=== Task to carry out ===
Everything from the line containing "Rh 0.015 1.574 11.873" through the last line of the data below should be set down exactly, and nothing else.

=== Entries shown ===
────────────────

Relaxed structures: InAlO3

In InAlO3, every Al atom was replaced by Sc or Ga. Each began in the structure of InAlO3, and the atoms and the lattice relaxed within its symmetry.

InGaO3 (R3c), held on the lattice of InAlO3, relaxed in PBE (Quantum ESPRESSO):
{"group": "R3c", "cell": {"a": 5.192, "c": 13.503}, "sites": [["Ga", "6a", 0, 0, 0.1462], ["In", "6a", 0, 0, 0.367], ["O", "18b", 0.0173, 0.3917, 0.4123]]}

Relaxed structures from a DFT study of a free-standing 1.1 nm thick (111) film of Rh (Fm-3m); 5 atomic layers, with 8 F atoms/nm² adsorbed in an ordered layer on the top face

They can include metastable forms, forms that only their symmetry keeps from distorting, and reference structures, such as a clean host or a free molecule. Many lattices were held, and may come from another functional.

A film (1 F and 10 Rh atoms), relaxed in PBEsol:
11
Lattice="4.0353 2.3298 0 -1.3451 2.3298 0 0 0 23.8" pbc="T T F"
Rh 1.347 0.778 7.575
Rh 2.705 3.11 7.572
Rh 0.017 0.017 9.702
Rh 1.358 2.34 9.704
Rh 0.015 1.574 11.873
Rh 1.373 3.898 11.86
Rh 2.701 3.106 14.011
Rh 0.013 3.081 14.095
Rh -0.001 0.036 16.176
Rh 1.358 2.31 16.167
F 2.731 2.105 17.786

A film (1 F and 10 Rh atoms), relaxed in PBEsol:
11
Lattice="4.0353 2.3298 0 -1.3451 2.3298 0 0 0 23.8" pbc="T T F"
Rh 2.695 3.108 7.546
Rh -0.005 3.102 7.551
Rh 0.009 0.005 9.676
Rh 1.348 2.331 9.684
Rh 1.359 3.89 11.834
Rh 0.006 1.557 11.851
Rh 2.667 3.092 13.979
Rh -0.031 3.087 14.081
Rh 1.295 2.3 16.143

────────────────

=== Answer section ===
Rh 0.015 1.574 11.873
Rh 1.373 3.898 11.86
Rh 2.701 3.106 14.011
Rh 0.013 3.081 14.095
Rh -0.001 0.036 16.176
Rh 1.358 2.31 16.167
F 2.731 2.105 17.786

A film (1 F and 10 Rh atoms), relaxed in PBEsol:
11
Lattice="4.0353 2.3298 0 -1.3451 2.3298 0 0 0 23.8" pbc="T T F"
Rh 2.695 3.108 7.546
Rh -0.005 3.102 7.551
Rh 0.009 0.005 9.676
Rh 1.348 2.331 9.684
Rh 1.359 3.89 11.834
Rh 0.006 1.557 11.851
Rh 2.667 3.092 13.979
Rh -0.031 3.087 14.081
Rh 1.295 2.3 16.143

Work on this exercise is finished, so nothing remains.